Laura replied, “It’s okay, I’m getting to work.”

She actually conceded and yet my response was, “I’m not changing what I said.”

I worked hard at maintaining my composure as Laura stormed out of the room saying, “Sorry for offending you by raising my hands in the air,” in a very sarcastic tone.

Our Thoughts Create Our Experience

Upon reflection, I could see how I may have created the entire confrontation. As I was preparing to talk to Laura the thought occurred to me, Here we go again, still not working! In spite of the thought I was certain I did not project the frustration in my voice. However, Laura seemed to pick up on my feelings as her physical reaction expressed exactly what I was thinking, and the look on her face seemed to say, “What again?”
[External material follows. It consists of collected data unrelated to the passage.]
{"formula": "monoclinic CoAl2Si2", "sg": "C2/m", "xc": "ML-DFT-r2SCAN", "vibrational free energy (1000 K) [meV/atom]": -265}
PdAl₄In (I4/mcm) was studied in ML-DFT-PBEsol, where its predicted band-gap energy equals 0.0 eV.
amorphous SiAsTeSe (atomic ratio Si:As:Te:Se = 6:4:80:10) was studied in an ML model of a learned potential, where its mass density equals 5.4 g/cc.
Within ML-r²SCAN on a learned potential's paths, vacancy-mediated Ba self-diffusion in Ba₂MgO₃ (Immm) (ion charge: 2, path: the easiest) is found to have a migration energy ΔEm of 1.3 eV.
A neutral Sc vacancy in LaScZn4Ge4 (C2/c) (Sc-rich) was studied in ML-DFT-r2SCAN, where its ΔEf equals 2.6 eV.
Within ML-DFT-r2SCAN, the CrSi/InP(110) contact is found to have an interfacial energy per unit area (γ_int) of 1.7 J m⁻².
Within ML-DFT-r2SCAN, a (110)-oriented surface of FeSi-type PdGa is found to have a specific surface energy of 1.4 J m⁻².
Within ML-r²SCAN+rVV10, amorphous Zr–Bi–Si–O–N (21.2 at.% Zr, 10.2 at.% Bi, 7.9 at.% Si, 35.2 at.% O and 25.5 at.% N) (remark: a learned potential made the glass) is found to have an E_form of -2.2 eV atom⁻¹.
CoPd2Rh2IrPt4 (P4mm) was studied in ML-DFT-PBEsol, where its bulk elastic modulus equals 269 GPa.
A (103)-oriented surface of LaZrCo₁₀ (Pmmm) was studied in ML-DFT (LDA), where its specific surface energy equals 2.3 J m⁻².
Within ML-r²SCAN+rVV10 with HSE06 band edges, cubic BeS(110) on a cubic Xe(110) substrate is found to have a VBM of BeS relative to Xe of 1.0 eV.
Within ML-r²SCAN+rVV10, C₁₄Li₁₅Sb₅S (P4₃32) is found to have an effective mass of electrons of 0.9 m₀.
La3Sc2Ga4 (C2/m) was studied in ML-DFT-r2SCAN, where its formation energy equals -0.6 eV atom⁻¹.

Next, after she conceded, I could have accepted it and ended the entire episode diplomatically. However, I was thinking, I must set an example for the entire class. I cannot have students acting so blatantly disrespectful in my classroom. Then, the student seemed to act on that thought as well. By storming out of the room and making the sarcastic “apology,” she seemed to be saying, “Well, if I have to go down I am bringing the teacher with me!” And in a sense, she did just that. By muttering her words on the way out she may have instilled a little doubt in the minds of the other students. They might then have thoughts such as, Did the teacher go too far? Or, he sure is being overly sensitive!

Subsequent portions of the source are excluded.